Monday, June 7, 2010

Why I Am Firing Westlaw And Thompson-West

My office manager has been given clear instructions: Do whatever it takes to avoid doing any further business with Thompson-West. If a new book arrives, return it. If a contract needs renewal, cancel it. If we can get out of existing contracts, do so. If we must honor contracts in place, count the days until they expire.

But above all, sever my relationship with Thompson-West and Westlaw.

I've been hooked on Westlaw and related products for decades. It started in law school, when free passwords were given out. I was a kid in a candy store, looking up all manner of stuff for free. Westlaw was the drug dealer giving spiked candy to kids: "Get 'em hooked, and then gouge 'em. Once they need us, we own them." Once law school was in the rearview mirror, the free ride stopped. First I let an employer pay my tab. Then a partner and I split the costs. I've had enough.

The drug dealer's motto may well be Westlaw's and Thompson-West's creed.

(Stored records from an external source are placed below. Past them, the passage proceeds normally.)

DFT results

AlMg14Zn (P4/mmm) by r²SCAN => CIE 1976 lightness 96, CIELAB a* 0.00, b* coordinate in CIELAB colour space 0.00, CIELAB chroma 0.00
RhSb2Sc6 (P-62m) by r²SCAN => CIE 1976 lightness 67, CIELAB a* 6, b* coordinate in CIELAB colour space -2, CIELAB chroma 6
Hf2NbN3 (C2/m) by r²SCAN => CIE 1976 lightness 90, CIELAB a* -1, b* coordinate in CIELAB colour space 7, CIELAB chroma 7
Cr2IrMnO8 (Cmmm) by r²SCAN+U => CIE 1976 lightness 58, CIELAB a* 2, b* coordinate in CIELAB colour space 1, CIELAB chroma 3
Ba2MgPt3Sb4 (P-4m2) by r²SCAN+rVV10 => CIE 1976 lightness 68, CIELAB a* -3, b* coordinate in CIELAB colour space 1, CIELAB chroma 3
Pd3InBi2 (Cmcm) by r²SCAN => CIE 1976 lightness 85, CIELAB a* 0.00, b* coordinate in CIELAB colour space 8, CIELAB chroma 8
InMnNi4 (F-43m) by r²SCAN => CIE 1976 lightness 81, CIELAB a* 0.00, b* coordinate in CIELAB colour space 2, CIELAB chroma 2
Ba3Pt8Sn (R3m) by r²SCAN => CIE 1976 lightness 77, CIELAB a* -1, b* coordinate in CIELAB colour space 2, CIELAB chroma 2
Zn7Zr (P4/mmm) by r²SCAN => CIE 1976 lightness 82, CIELAB a* 3, b* coordinate in CIELAB colour space -4, CIELAB chroma 5
Sc3CoRh2 (P4/mmm) by r²SCAN => CIE 1976 lightness 71, CIELAB a* 5, b* coordinate in CIELAB colour space 3, CIELAB chroma 6
Nb4PtTa4 (I4/mmm) by r²SCAN => CIE 1976 lightness 82, CIELAB a* 0.00, b* coordinate in CIELAB colour space 5, CIELAB chroma 5
AgBaMg (P-62m) by r²SCAN => CIE 1976 lightness 84, CIELAB a* 0.00, b* coordinate in CIELAB colour space 11, CIELAB chroma 11
FeIrRuV (Pmmm) by r²SCAN => CIE 1976 lightness 84, CIELAB a* 1, b* coordinate in CIELAB colour space -2, CIELAB chroma 2
HfIr2Zn (Fm-3m) by r²SCAN => CIE 1976 lightness 79, CIELAB a* 4, b* coordinate in CIELAB colour space 20, CIELAB chroma 21
Ti5Zn2Ga5 (C2/m) by r²SCAN => CIE 1976 lightness 76, CIELAB a* 0.00, b* coordinate in CIELAB colour space 5, CIELAB chroma 5
BaGe2Pd5 (Immm) by r²SCAN => CIE 1976 lightness 78, CIELAB a* 1, b* coordinate in CIELAB colour space 1, CIELAB chroma 2
CsCl-type thulium antimonide by r²SCAN+rVV10 => CIE 1976 lightness 65, CIELAB a* -8, b* coordinate in CIELAB colour space -11, CIELAB chroma 14
Ti2Mo4Si5 (Ibam) by r²SCAN => CIE 1976 lightness 76, CIELAB a* 2, b* coordinate in CIELAB colour space 1, CIELAB chroma 2
Ca2LaNi6Zn9 (P6/mmm) by r²SCAN => CIE 1976 lightness 80, CIELAB a* -4, b* coordinate in CIELAB colour space 6, CIELAB chroma 7
Hf2CoB2 (P4/mbm) by r²SCAN => CIE 1976 lightness 73, CIELAB a* 1, b* coordinate in CIELAB colour space -2, CIELAB chroma 3
C15 Fe2Gd by r²SCAN => CIE 1976 lightness 80, CIELAB a* -2, b* coordinate in CIELAB colour space 6, CIELAB chroma 6
As2Ca2Pd (C2/m) by r²SCAN => CIE 1976 lightness 71, CIELAB a* -3, b* coordinate in CIELAB colour space 2, CIELAB chroma 4
CaGe2IrLa (C2/m) by r²SCAN => CIE 1976 lightness 73, CIELAB a* -1, b* coordinate in CIELAB colour space 1, CIELAB chroma 1
HfLaSn3 (P63/mmc) by r²SCAN => CIE 1976 lightness 80, CIELAB a* -2, b* coordinate in CIELAB colour space 5, CIELAB chroma 5
As2Cu2LaO4Se2 (C2/m) by r²SCAN => CIE 1976 lightness 59, CIELAB a* 6, b* coordinate in CIELAB colour space 0.00, CIELAB chroma 6
FePt2Sc (P4/mmm) by r²SCAN => CIE 1976 lightness 78, CIELAB a* -2, b* coordinate in CIELAB colour space 0.00, CIELAB chroma 2
Hf2PdZn (P4/mmm) by r²SCAN => CIE 1976 lightness 80, CIELAB a* -1, b* coordinate in CIELAB colour space 9, CIELAB chroma 9
Ge2Pt7Sb (I4/mmm) by r²SCAN => CIE 1976 lightness 81, CIELAB a* 2, b* coordinate in CIELAB colour space 5, CIELAB chroma 5
AlNi6Ti (P4/mmm) by r²SCAN => CIE 1976 lightness 85, CIELAB a* 3, b* coordinate in CIELAB colour space 3, CIELAB chroma 5
IrMg8Rh2 (C2/m) by r²SCAN => CIE 1976 lightness 77, CIELAB a* 2, b* coordinate in CIELAB colour space 3, CIELAB chroma 4
AuPdY (I4mm) by r²SCAN => CIE 1976 lightness 66, CIELAB a* 5, b* coordinate in CIELAB colour space -5, CIELAB chroma 7
Bi3CaRh (Amm2) by r²SCAN+rVV10 => CIE 1976 lightness 80, CIELAB a* 3, b* coordinate in CIELAB colour space 6, CIELAB chroma 7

When it comes to customer service, getting a straight answer from them is akin to petitioning the Kremlin for a weekend pass out of some faraway gulag.

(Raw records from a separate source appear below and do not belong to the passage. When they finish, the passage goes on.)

First-principles data

## monoclinic Sc4Hf4C7 (P2/m), pair: Hf Sc
PET-OMATPES scaled to r2SCAN, in a cluster expansion on structures that the potential relaxed and DFT didn't results
antisite defect fraction xAS(1000 K) from a DFT-scaled MLFF cluster expansion: 18 %
ordering energy ΔE_ord (CE of a machine-learned interatomic potential, with scaling to DFT): 54 meV atom⁻¹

{"compound": "PuB2C", "space_group": "R-3m", "system": "+3% biaxial strain in the (10-10) plane", "experimental value": "unstrained PuB2C (ThB2C-type rhombohedral, R-3m): a = 6.509, c = 10.818 Å (single crystal, 295 K, hexagonal setting, single-crystal X-ray diffraction)", "method": "DFT-PBEsol", "lattice constant c [Å]": 10.93, "density [g/cm³]": 10.11, "mean distance to the nearest neighbour [Å]": 1.746, "shortest distance from B to its first shell of neighbours [Å]": 1.486, "longest distance from B to its first shell of neighbours [Å]": 1.511, "strain normal to the (10-10) plane [%]": -1.162}
{"compound": "HfSnMo2O10", "space_group": "P-1", "method": "r²SCAN+D3(BJ)", "electron effective mass [m_e]": 1.74}
{"compound": "Mn3Al4", "space_group": "I4/mmm", "method": "DFT (r2SCAN)", "density [g/cm³]": 4.503, "mean distance to the nearest neighbour [Å]": 2.605, "lattice constant a [Å]": 3.074, "lattice constant c [Å]": 21.28, "mean distance from the Mn site to its first shell of neighbours [Å]": 2.651}
{"compound": "CrVO4-type gallium phosphate", "space_group": "Cmcm", "system": "keeping the AlPO4 lattice", "experimental value": "unstrained GaPO4 (quartz type, P3121): refractive index = 1.603 (at 589 nm)", "method": "G0W0+BSE", "refractive index at 589 nm with excitons": 1.783}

I shudder to think of how much money my firm spends on their products each year. We use Westlaw computer research. We purchase books, whether statutes or practice aids. We subscribed to a couple newsletters. I am an information junkie and Thompson-West is always ready at hand with a quick fix. I spend enough to hire a young lawyer each year on what I pay them.

In response to these payments I am treated like a low-rent junkie. The company, based in Minnesota, has billing practices that are indecipherable. My office manager has spent hours each year trying to get straight what they are billing us for any why. The bills keep coming. We're not sure what they are for and often believe we've already paid them when they get here. But we can't get straight answers from anyone.

Instead, we get dunning notices the moment a bill is late.

I've spoken to a customer service representative here in Connecticut. He has spoken to his boss here in the Northeast. We've been patched through to folks in Minnesota. All are pleasant enough in a Stepford kind of way. But still we endure predatory billing we do not understand, and still we are without answers. I decided this weekend we have wasted enough time on Westlaw and Thompson-West.

So we are done. We'll find another way to get the information we need. There are plenty of sources out there. Perhaps one of them knows how to treat customers and will do something other than stick its hand in my face each month demanding money for things we may or may not have paid for already.

Let Westlaw take some other sucker for granted. I am done.